An exposed Elasticsearch server was found to contain data on more than 1.2 billion people, Data Viper security researchers report.
The server was accessible without authentication and it contained 4 billion user accounts, spanning more than 4 terabytes of data, security researchers Bob Diachenko and Vinny Troia discovered last month.
Analysis of the data revealed that it pertained to over 1.2 billion unique individuals and that it included names, email addresses, phone numbers, and LinkedIn and Facebook profile information.
Further investigation led the researchers to the conclusion that the data came from two different data enrichment companies.

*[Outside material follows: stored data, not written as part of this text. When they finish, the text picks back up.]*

Relaxed point defects in ErSrAl4 (P6/mmm)

Each is one defect in a periodic cell, named by the atoms that it adds and removes. Nearby atoms may have rearranged, and its site needn't be the most stable one. Unless it was free, the lattice is the bulk crystal's, which may come from another functional.

One interstitial H atom (Al12Er3HSr3), relaxed in r2SCAN with the lattice free:
19
Lattice="0 0 7.7918 6.8503 3.955 0 -6.8503 3.955 0" pbc="T T T"
Al -0.021 2.638 1.504
Al -4.575 5.267 1.5
Al -2.279 6.593 1.504
Al 2.275 6.571 1.504
Al -0.008 5.267 1.824
Al 4.558 5.267 1.824
Sr 2.275 3.854 3.889
Sr -6.777 3.997 3.889
Sr -2.374 3.997 3.889
H -4.575 5.267 4.288
Al -0.008 5.267 5.945
Al 4.558 5.267 5.945
Al -4.575 5.267 6.099
Al -0.034 2.645 6.3
Al -2.267 6.6 6.3
Al 2.275 6.557 6.3
Er -2.286 3.946 7.769
Er 2.275 3.956 7.769
Er -0.014 7.901 7.769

Thus, the leak in fact represents data aggregated from various sources and kept up to date.
Most of the data was stored in 4 separate data indexes, labeled “PDL” and “OXY”, and the researchers discovered that the labels refer to two data aggregator and enrichment companies, namely People Data Labs and OxyData.
Analysis of the nearly 3 billion PDL user records found on the server revealed the presence of data on roughly 1.2 billion unique people, as well as 650 million unique email addresses.
Not only do these numbers fall in line with the statistics the company posted on their website, but the researchers were able to verify that the data on the server was nearly identical to the information returned by the People Data Labs API.
“The only difference being the data returned by the PDL also contained education histories. There was no education information in any of the data downloaded from the server. Everything else was exactly the same, including accounts with multiple email addresses and multiple phone numbers,” the researchers explain.
Vinny Troia also found in the leak information related to a landline phone number he was given roughly 10 years back as part of an AT&T TV bundle. Although the landline was never used, the information was present on the researcher’s profile, and was included in the data set PeopleDataLabs.com had on him.
The company told the researchers that the exposed server, which resided on Google Cloud, did not belong to it. The data, however, was clearly coming from People Data Labs.
Some of the information on the exposed Elasticsearch, the researchers revealed, came from OxyData, although this company too denied being the owner of that server. After receiving a copy of his own user record with the company, Troia confirmed that the leaked information came from there.
The researchers couldn’t establish who was responsible for leaving the server wide open to the Internet, but suggest that this is a customer of both People Data Labs and OxyData and that the data might have been misused rather than stolen.
“Due to the sheer amount of personal information included, combined with the complexities of identifying the data owner, this has the potential to raise questions on the effectiveness of our current privacy and breach notification laws,” the researchers conclude.
“From the perspective of the people whose information was part of this dump, this doesn’t qualify as a cut-and-dry data breach. The information ‘exposed,’ is already available on LinkedIn, Facebook, GitHub, etc. begging a larger discussion about how we feel about data aggregators who compile this information and sell it, because it’s a standard practice,” Dave Farrow, senior director of information security at Barracuda Networks, told SecurityWeek in an emailed comment.
Jason Kent, hacker at Cequence Security, also commented via email, saying, “Here we see a new and potentially dangerous correlation of data like never before. […] if an attacker has a rich set of data, they can formulate very targeted attacks. The sorts of attacks that can result in knowing password recovery information, financial data, communication patterns, social structures, this is how people in power can be targeted and eventually the attack can work.”